Using the text on honoring donor intent, answer these questions in full sentences.
1. What must the documentation clearly outline?
2. Where do gift agreements need to be stored and clearly labeled?
3. What is becoming an increasingly important part of fund stewardship?

▶ [Selected text]:
──────────
By Jan McGuire
Honoring donor intent is a critical component of fundraising. It's vital when a donor establishes an endowment. Endowments exist in perpetuity, well beyond the donor’s lifespan and certainly beyond our tenure in Donor Relations.
So how can we be sure that we can – we are – and we will honor donor intent? It all starts with documentation. Gift agreement, letter of intent, memorandum of understanding – whatever you want to call it, there needs to be documentation that clearly outlines the donor's intention for their gift. (There should also be other components like contingency clauses and such, but that's a topic for another blog.)
Sharing and storing the documentation is also a must. Gift agreements need to be stored and clearly labeled in your CRM. They should be circulated or made accessible to the staff or department that will administer the fund, those that report on the fund, essentially anyone that needs to know the fund exists and the purpose for which it exists.
We all know that donors occasionally amend or revise their agreements. And when that happens, is the current version of the agreement readily available to all parties mentioned above? In your CRM, is it clear which version of an agreement is the current version?
Beyond storing the agreement in your CRM, what else are you capturing in your database? Most of us have a "fund purpose" or "fund description" field that provides an overview of the fund. You may have the full criteria for using the fund captured here or in another area in your CRM. When is the last time you reviewed those for accuracy? When agreements are revised, are you double-checking these fields for possible updates?
If you include the fund purpose in donor reports, you're likely keeping it up to date. But what about funds you don't report on? Perhaps the reporting status has become inactive, but we still should use the funds correctly. Have you invested the time to review those purposes and criteria against the donor documentation? You might be surprised what you’ll find.
Just as endowments benefit our organizations long after the donor's lifetime, our record keeping should help future employees. Compliance is becoming an increasingly important part of fund stewardship. But we can’t expect our organization to correctly use funds if we’re not doing our part to ensure that documentation is clearly identified, shared, and stored or that criteria are accurately captured and maintained.
──────────
▶ [Supplied records]:
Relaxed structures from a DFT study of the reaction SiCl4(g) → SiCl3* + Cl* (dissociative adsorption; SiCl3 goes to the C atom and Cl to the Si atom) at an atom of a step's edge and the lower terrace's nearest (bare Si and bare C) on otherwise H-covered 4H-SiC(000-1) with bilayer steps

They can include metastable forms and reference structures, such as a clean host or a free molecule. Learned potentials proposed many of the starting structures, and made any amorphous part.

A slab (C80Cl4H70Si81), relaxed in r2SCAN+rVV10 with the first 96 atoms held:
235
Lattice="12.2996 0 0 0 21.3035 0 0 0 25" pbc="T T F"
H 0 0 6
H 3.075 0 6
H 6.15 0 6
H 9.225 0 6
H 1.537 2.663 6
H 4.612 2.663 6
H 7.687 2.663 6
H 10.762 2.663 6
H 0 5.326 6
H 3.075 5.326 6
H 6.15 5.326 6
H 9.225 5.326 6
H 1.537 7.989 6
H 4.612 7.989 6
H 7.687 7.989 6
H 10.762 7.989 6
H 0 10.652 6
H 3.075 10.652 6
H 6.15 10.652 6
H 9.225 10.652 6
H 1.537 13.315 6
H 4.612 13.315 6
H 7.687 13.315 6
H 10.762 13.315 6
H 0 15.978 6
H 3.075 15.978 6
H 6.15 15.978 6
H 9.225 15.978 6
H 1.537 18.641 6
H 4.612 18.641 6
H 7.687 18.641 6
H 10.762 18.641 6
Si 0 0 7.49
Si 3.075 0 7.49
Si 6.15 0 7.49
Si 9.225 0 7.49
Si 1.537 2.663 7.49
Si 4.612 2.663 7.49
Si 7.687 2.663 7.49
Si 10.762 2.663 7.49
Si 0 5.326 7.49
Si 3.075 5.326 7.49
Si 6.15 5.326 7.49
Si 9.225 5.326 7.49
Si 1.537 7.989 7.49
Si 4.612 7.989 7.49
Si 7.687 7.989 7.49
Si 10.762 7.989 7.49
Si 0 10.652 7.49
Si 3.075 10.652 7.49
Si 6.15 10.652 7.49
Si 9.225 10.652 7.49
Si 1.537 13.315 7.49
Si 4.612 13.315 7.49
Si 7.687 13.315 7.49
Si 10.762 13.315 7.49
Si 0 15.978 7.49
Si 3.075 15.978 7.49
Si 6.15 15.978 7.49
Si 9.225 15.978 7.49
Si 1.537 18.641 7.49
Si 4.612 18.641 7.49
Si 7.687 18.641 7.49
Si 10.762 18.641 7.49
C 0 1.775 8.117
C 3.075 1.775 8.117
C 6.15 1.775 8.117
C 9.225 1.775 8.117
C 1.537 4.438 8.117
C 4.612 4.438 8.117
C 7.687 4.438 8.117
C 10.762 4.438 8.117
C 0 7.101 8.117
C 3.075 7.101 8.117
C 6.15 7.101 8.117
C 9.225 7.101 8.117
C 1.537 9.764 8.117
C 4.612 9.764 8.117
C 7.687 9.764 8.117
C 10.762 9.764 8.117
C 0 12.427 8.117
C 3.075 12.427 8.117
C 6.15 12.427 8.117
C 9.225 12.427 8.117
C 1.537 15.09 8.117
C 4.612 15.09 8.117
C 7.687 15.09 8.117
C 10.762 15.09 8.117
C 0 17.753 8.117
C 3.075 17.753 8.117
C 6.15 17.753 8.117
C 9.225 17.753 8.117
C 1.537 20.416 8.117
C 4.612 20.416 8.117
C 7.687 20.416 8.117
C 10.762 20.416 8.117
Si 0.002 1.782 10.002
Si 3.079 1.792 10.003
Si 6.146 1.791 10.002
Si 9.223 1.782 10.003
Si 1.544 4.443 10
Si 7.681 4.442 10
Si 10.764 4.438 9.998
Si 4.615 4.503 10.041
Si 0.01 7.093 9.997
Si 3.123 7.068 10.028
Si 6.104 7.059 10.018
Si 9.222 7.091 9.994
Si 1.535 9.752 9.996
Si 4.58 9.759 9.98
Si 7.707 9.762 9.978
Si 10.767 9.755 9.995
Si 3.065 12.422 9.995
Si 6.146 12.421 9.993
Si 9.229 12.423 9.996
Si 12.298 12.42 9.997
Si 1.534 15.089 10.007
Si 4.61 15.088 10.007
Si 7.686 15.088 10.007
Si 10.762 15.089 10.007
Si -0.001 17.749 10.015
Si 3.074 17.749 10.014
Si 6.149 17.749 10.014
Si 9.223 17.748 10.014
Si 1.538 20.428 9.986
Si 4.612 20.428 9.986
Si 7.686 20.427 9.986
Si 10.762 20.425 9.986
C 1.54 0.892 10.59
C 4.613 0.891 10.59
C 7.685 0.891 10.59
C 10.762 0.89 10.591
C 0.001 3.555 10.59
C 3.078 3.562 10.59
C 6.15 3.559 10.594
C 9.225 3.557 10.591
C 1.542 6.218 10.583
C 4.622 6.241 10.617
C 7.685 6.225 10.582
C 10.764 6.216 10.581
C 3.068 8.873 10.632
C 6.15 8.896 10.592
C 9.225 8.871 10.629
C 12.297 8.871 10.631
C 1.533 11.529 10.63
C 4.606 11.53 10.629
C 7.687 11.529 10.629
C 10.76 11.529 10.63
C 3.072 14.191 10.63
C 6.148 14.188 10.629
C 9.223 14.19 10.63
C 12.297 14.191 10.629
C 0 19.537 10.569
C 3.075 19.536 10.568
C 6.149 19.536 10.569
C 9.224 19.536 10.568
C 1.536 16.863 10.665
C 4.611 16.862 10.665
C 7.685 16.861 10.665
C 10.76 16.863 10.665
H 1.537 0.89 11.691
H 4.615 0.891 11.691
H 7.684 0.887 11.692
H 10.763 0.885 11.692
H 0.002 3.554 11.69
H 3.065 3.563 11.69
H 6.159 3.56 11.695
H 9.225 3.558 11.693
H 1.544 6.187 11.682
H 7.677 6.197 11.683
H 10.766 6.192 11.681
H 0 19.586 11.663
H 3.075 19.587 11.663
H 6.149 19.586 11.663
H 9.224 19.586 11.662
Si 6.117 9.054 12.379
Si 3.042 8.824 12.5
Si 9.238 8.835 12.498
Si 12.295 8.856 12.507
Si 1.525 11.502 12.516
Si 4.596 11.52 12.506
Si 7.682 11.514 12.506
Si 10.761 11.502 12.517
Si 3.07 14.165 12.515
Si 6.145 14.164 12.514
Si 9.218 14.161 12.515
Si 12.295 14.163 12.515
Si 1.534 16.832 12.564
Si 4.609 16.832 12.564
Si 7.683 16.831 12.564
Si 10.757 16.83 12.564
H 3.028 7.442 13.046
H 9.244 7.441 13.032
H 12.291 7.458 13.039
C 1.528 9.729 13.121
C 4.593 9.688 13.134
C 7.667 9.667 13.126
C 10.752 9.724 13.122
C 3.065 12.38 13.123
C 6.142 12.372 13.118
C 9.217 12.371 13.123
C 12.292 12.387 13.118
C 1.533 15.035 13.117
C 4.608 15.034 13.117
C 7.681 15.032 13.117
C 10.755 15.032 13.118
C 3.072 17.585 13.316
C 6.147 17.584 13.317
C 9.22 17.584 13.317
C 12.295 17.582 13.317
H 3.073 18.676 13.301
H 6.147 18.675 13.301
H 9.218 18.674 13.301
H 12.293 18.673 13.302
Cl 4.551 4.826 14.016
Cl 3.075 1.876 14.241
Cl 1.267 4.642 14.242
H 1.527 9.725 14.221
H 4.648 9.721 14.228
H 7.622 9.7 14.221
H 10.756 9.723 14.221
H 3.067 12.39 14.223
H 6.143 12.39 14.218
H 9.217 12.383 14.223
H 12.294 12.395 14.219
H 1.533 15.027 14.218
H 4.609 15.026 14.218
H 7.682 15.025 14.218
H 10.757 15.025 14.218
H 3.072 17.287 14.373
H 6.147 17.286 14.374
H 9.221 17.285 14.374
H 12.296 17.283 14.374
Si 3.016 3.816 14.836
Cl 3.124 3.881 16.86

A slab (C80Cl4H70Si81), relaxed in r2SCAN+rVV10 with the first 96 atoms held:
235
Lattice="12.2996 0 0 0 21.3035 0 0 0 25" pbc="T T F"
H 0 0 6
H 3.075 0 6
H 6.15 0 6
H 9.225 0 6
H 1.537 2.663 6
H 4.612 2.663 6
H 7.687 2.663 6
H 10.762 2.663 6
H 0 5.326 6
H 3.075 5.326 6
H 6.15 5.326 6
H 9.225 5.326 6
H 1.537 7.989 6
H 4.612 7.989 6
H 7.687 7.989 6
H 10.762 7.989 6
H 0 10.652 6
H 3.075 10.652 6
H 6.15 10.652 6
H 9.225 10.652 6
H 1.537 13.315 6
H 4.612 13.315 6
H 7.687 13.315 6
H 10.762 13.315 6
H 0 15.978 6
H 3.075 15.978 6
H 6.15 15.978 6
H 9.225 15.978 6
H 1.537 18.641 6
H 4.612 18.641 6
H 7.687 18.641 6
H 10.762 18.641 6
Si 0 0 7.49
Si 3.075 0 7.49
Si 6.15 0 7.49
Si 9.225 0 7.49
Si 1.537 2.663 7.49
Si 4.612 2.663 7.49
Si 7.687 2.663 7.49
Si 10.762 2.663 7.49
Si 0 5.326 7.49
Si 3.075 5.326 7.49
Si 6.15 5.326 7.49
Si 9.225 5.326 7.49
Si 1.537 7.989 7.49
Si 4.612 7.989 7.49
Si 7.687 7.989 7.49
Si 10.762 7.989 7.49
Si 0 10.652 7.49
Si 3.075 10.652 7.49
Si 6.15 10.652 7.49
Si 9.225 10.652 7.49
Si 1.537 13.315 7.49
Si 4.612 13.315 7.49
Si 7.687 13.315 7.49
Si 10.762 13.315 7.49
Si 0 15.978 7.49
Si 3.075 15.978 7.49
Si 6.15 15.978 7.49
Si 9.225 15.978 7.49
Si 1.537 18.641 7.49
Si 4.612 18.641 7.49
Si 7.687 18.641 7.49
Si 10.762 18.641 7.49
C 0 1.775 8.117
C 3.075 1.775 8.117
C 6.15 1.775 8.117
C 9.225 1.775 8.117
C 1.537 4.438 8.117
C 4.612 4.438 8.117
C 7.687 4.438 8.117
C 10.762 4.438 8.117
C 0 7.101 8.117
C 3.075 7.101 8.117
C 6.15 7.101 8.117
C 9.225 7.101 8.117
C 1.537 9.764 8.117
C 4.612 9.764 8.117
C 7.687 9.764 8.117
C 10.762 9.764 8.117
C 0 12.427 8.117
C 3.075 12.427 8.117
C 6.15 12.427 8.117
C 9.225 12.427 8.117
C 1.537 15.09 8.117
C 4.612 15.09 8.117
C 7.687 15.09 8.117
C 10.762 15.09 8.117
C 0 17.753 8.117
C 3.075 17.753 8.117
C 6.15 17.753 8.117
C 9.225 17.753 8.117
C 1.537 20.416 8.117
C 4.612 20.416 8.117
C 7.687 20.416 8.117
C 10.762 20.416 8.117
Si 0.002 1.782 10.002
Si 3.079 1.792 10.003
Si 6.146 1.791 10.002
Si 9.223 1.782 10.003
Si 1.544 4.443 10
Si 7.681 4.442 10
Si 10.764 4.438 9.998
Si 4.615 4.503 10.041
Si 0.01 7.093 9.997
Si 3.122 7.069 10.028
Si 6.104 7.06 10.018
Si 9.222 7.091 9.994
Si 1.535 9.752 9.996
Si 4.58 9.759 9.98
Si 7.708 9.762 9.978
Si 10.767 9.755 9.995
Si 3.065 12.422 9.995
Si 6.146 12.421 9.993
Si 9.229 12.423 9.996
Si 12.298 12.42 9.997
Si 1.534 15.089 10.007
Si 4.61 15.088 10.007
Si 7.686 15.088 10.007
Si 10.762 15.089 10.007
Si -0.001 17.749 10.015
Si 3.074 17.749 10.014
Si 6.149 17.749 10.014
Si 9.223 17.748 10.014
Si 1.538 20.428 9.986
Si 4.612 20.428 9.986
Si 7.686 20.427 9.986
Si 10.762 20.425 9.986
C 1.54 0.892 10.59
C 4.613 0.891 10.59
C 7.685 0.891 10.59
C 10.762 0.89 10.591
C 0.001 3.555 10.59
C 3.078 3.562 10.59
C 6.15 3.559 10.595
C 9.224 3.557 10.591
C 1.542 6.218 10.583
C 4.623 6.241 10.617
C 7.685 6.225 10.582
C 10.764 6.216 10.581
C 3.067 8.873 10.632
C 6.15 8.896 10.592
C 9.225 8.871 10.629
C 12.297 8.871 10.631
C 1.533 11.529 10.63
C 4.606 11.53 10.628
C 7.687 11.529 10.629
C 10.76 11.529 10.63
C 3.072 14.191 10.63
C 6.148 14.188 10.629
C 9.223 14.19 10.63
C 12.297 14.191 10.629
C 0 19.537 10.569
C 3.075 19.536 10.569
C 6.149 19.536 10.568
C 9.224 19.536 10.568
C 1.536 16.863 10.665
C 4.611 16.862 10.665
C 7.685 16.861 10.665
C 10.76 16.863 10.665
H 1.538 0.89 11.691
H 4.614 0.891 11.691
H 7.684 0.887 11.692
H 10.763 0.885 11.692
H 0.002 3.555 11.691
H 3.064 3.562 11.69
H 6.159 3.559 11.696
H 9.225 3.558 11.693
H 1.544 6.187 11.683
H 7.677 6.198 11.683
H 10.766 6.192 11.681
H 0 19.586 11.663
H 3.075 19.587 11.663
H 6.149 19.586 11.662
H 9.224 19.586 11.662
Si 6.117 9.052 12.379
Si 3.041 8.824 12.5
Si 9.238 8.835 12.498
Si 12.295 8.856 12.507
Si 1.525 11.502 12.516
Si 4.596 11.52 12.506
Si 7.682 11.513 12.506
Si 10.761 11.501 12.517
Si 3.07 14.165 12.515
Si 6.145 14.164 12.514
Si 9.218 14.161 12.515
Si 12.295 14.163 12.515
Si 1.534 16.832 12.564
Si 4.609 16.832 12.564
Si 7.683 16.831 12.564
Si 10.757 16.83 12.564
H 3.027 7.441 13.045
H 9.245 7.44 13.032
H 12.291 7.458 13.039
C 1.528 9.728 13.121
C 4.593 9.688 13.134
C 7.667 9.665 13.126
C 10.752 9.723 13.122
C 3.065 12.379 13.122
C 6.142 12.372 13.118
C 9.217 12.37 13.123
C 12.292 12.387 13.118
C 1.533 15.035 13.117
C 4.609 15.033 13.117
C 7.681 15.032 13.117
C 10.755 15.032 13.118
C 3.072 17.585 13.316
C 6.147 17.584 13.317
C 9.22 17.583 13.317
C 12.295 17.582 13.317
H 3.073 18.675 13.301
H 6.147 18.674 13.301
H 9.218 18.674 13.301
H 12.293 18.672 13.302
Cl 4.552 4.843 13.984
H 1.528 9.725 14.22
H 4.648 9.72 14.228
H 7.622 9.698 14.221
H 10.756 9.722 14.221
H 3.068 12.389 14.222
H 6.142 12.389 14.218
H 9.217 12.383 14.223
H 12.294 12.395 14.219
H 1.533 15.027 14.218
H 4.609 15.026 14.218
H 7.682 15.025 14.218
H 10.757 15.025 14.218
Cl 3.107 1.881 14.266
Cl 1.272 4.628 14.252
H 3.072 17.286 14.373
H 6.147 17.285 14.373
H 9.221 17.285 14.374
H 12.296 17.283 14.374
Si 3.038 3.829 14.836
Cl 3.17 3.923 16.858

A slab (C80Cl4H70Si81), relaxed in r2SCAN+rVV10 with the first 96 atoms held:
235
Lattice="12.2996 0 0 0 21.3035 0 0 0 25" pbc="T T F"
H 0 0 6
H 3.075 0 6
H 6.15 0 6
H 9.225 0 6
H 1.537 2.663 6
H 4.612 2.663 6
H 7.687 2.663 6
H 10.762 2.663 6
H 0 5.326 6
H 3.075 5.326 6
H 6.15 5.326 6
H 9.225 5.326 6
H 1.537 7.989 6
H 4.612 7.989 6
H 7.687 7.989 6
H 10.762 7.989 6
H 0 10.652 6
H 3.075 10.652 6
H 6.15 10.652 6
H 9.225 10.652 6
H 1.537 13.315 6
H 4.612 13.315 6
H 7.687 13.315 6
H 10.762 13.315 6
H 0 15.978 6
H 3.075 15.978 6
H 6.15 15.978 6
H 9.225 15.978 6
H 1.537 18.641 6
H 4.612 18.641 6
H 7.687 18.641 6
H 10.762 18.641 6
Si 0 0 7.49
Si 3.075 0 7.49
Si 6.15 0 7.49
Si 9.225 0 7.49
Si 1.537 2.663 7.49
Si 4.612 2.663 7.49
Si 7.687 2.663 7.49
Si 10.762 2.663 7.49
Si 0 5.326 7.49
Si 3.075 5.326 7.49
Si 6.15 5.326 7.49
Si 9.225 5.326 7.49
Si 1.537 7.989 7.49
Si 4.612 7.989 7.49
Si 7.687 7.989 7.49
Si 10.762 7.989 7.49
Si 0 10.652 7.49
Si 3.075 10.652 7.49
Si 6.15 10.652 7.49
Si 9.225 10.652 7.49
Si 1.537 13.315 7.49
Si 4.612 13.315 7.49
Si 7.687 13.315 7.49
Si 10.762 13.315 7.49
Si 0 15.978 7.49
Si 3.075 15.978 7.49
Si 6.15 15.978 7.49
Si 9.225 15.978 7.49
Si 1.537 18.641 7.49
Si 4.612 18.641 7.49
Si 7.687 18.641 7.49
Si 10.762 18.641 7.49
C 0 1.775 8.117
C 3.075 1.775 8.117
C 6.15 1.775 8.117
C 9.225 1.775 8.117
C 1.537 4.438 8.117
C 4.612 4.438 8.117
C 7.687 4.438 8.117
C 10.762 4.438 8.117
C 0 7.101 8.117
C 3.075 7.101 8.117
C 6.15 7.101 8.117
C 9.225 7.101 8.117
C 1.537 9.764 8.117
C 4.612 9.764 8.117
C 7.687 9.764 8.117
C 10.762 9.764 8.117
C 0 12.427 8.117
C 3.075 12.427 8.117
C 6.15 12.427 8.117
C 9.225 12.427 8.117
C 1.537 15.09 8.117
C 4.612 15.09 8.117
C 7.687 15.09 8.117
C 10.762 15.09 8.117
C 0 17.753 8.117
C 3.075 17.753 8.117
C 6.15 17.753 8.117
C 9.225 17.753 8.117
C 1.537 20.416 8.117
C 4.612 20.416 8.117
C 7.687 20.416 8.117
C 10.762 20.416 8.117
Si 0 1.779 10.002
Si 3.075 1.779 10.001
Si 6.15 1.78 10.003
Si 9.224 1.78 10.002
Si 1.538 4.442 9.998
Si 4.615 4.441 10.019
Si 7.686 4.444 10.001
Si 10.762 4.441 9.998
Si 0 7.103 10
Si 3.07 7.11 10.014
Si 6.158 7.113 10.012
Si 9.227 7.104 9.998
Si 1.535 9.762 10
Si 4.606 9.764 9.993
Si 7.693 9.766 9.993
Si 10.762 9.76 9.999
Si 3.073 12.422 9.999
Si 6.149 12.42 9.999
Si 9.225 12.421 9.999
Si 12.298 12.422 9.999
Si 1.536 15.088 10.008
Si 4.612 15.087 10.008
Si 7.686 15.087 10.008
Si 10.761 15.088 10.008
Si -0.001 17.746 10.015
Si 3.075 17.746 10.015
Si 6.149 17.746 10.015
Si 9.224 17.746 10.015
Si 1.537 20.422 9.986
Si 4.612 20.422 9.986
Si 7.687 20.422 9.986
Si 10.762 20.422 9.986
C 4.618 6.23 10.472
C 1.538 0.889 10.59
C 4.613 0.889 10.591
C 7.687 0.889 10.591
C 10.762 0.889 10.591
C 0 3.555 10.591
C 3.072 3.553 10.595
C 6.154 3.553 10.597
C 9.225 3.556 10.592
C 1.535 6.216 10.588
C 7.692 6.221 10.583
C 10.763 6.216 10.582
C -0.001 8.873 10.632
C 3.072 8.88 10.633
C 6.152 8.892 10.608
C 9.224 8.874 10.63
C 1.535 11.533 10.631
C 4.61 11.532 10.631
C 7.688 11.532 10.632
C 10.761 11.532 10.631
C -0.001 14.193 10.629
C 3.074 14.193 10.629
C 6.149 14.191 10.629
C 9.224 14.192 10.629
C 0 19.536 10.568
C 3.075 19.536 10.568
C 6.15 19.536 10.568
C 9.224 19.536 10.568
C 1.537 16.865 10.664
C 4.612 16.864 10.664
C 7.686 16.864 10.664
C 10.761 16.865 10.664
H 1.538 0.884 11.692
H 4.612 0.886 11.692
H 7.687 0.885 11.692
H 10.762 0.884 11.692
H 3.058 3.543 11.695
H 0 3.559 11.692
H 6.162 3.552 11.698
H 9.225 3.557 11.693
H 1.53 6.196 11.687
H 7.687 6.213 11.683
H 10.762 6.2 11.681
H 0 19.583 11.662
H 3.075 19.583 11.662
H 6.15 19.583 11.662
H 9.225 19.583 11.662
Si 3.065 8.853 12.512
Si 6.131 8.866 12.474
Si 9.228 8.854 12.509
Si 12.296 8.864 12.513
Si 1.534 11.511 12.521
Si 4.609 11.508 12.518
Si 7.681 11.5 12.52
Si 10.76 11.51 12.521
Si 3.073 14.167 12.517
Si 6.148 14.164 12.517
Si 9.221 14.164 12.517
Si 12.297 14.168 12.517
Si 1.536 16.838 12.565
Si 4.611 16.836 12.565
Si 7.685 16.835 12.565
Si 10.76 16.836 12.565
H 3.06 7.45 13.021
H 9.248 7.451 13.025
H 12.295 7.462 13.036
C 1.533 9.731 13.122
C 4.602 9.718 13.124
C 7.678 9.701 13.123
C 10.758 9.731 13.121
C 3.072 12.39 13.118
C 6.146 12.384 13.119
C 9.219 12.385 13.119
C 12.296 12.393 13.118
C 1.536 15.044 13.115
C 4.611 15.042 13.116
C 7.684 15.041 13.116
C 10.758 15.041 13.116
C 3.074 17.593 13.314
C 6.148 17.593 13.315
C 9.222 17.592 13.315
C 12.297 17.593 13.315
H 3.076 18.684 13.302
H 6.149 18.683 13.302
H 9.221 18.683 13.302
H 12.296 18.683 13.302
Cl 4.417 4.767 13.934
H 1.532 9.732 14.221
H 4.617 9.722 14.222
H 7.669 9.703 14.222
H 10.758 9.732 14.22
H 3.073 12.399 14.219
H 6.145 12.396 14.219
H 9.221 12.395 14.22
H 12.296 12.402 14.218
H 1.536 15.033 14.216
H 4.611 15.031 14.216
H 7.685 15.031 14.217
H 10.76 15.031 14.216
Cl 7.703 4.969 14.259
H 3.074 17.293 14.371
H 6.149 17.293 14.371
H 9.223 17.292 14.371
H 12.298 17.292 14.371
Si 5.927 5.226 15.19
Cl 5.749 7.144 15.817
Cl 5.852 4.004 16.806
──────────
▶ [Answer below]:
1. The documentation must clearly outline the donor's intention for their gift.
2. Gift agreements need to be stored and clearly labeled in the CRM.
3. Compliance is becoming an increasingly important part of fund stewardship.